Question

If $y=1-x+\frac{x^2}{2!}-\frac{x^3}{3!}+\frac{x^4}{4!}-...$ then $\frac{d^{2}y}{d{x}^2}$is equal to

• A. $-x$
• B. $x$
• C. $y$
• D. $-y$

Answer 1

The correct option is C

$y$

Step 1. Find the value of $\frac{dy}{dx}$.

Differentiate both sides of the equation $y=1-x+\frac{x^2}{2!}-\frac{x^3}{3!}+\frac{x^4}{4!}-...$ with respect to $x$.

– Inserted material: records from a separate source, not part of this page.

Formula & Case & Method & Remark & Shift of the vacuum level from the unmodified surface, relative to the potential deep in the slab [eV] \\
\hline
HF/α-Al$_{2}$O$_{3}$(0001) adsorption system (5.1 molecules nm⁻², initially clean surface) & 1.37 nm² supercell & RPBE//r2SCAN+rVV10 & a rebuilt layer, which a real surface needn't reach & 1.79 \\
initially unpassivated, dimerized silicon (100) in the buckled p(2×2) structure, after adsorbing 8.5 chlorine atoms per nm² & 1.18 nm² supercell & HSE06//r2SCAN+rVV10 & a rebuilt layer, which a real surface needn't reach; r2SCAN+rVV10 missed its lab check on level shifts & 0.71 \\
HF-adsorbed GaAs(110) (surface density 8.9 HF nm⁻², no preadsorbed species) & 1.35 nm² supercell & rev-vdW-DF2//r2SCAN+rVV10 & r2SCAN+rVV10 missed its lab check on level shifts & 1.05 \\
hydroxylated rutile SnO2(110), with 4.7 terminal OH and 4.7 bridging OH per nm², after adsorbing 3.1 HCl per nm² & 1.29 nm² supercell & rev-vdW-DF2//r2SCAN+rVV10 & sensitive to the slab's thickness & 0.43 \\
hydroxylated wurtzite ZnO(0001) with 5.6 bridging OH per nm², in which 1.8 OH per nm² have been swapped for F & 1.08 nm² supercell & r2SCAN+rVV10 & the polar slab has an unscreened field & 0.82 \\
initially clean amorphous HfO$_{2}$ after adsorption of 2.5 HCl/nm² & 1.20 nm² supercell & rev-vdW-DF2//r2SCAN+rVV10 & a rebuilt layer, which a real surface needn't reach; one patch of a glass that a learned potential made & -0.05 \\
m-ZrO$_{2}$($\bar{1}$11), initially bare, θ(HF) = 5.3 nm⁻² & 1.33 nm² supercell & r2SCAN+rVV10 & a rebuilt layer, which a real surface needn't reach & 0.04 \\
bare buckled-dimer Ge(100), p(2×2) cell, following HBr adsorption to 4.7 × 10¹⁴ molecules cm⁻² & 1.28 nm² supercell & r2SCAN+rVV10 & a rebuilt layer, which a real surface needn't reach; this method missed its lab check on level shifts & 0.87 \\
hydroxyl-terminated anatase-phase TiO$_{2}$(001) carrying 4.7 singly coordinated OH groups per nm², after 0.8 OH groups per nm² were each replaced by one Cl & 1.28 nm² supercell & RPBE//r2SCAN+rVV10 & a rebuilt layer, which a real surface needn't reach & 0.29 \\
α-quartz SiO2(0001) with 9.7 geminal silanols per nm², after adsorbing 5.6 HCl per nm² & 1.44 nm² cell & rev-vdW-DF2//r2SCAN+rVV10 & - & 0.44 \\
β-phase Si$_{3}$N$_{4}$(0001) with 6.0 nm⁻² NH$_{2}$ and 6.0 nm⁻² NH, with 4.0 nm⁻² NH$_{2}$ exchanged for Br & 1.50 nm² supercell & r2SCAN+rVV10 & - & 1.67 \\
amorphous InGaZnO$_{4}$ slab with 6.9 H adatoms per nm² on its originally bare surface & 1.16 nm² supercell & HSE06//r2SCAN+rVV10 & a rebuilt layer, which a real surface needn't reach; one patch of a glass that a learned potential made & -0.52 \\
hydroxylated MgO(111), with 13.1 bridging OH per nm², after replacing 13.1 OH per nm² by Cl & 0.92 nm² cell & RPBE//r2SCAN+rVV10 & a rebuilt layer, which a real surface needn't reach & 3.68 \\
4H-SiC(0001), with one H on each top Si atom, after adsorbing 2.0 HF per nm² & 0.98 nm² supercell & RPBE//r2SCAN+rVV10 & a rebuilt layer, which a real surface needn't reach; on the hexagonally stacked one of this polytype's two terraces; r2SCAN+rVV10 missed its lab check on level shifts & 0.22 \\
Si$_{0.5}$Ge$_{0.5}$(100)-(2×1) with one H per dimer atom, after substituting I for 3.3 H per nm² & 1.23 nm² supercell & rev-vdW-DF2//r2SCAN+rVV10 & one random arrangement of the alloy; r2SCAN+rVV10 missed its lab check on level shifts & 0.73 \\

$$\begin{gathered} \frac{dy}{dx}=\frac{d}{dx}\left(1-x+\frac{x^2}{2!}-\frac{x^3}{3!}+\frac{x^4}{4!}-...\right) \\ \Rightarrow \frac{dy}{dx}=0-1+\frac{2x}{2!}-\frac{3x^2}{3!}+\frac{4x^3}{4!}-... \\ \Rightarrow \frac{dy}{dx}=-1+x-\frac{x^2}{2!}+\frac{x^3}{3!}-... \\ \Rightarrow \frac{dy}{dx}=-\left(1-x+\frac{x^2}{2!}-\frac{x^3}{3!}+\frac{x^4}{4!}\right)\left[y=1-x+\frac{x^2}{2!}-\frac{x^3}{3!}+\frac{x^4}{4!}-..\right] \\ \Rightarrow \frac{dy}{dx}=-y...\left(1\right) \end{gathered}$$

Step 2. Find the value of $\frac{d^{2}y}{d{x}^2}$.

Now differentiate $\frac{dy}{dx}=-y$ with respect to $x$.

$\begin{array}{rcl}\frac{d^{2}y}{d{x}^2}& =& \frac{d}{dx}(-y)\\ & =& -\frac{dy}{dx}\\ & =& -(-y)\left[\mathrm{Using}\mathrm{equation}1\right]\\ & =& y\end{array}$

Hence, the correct option is C.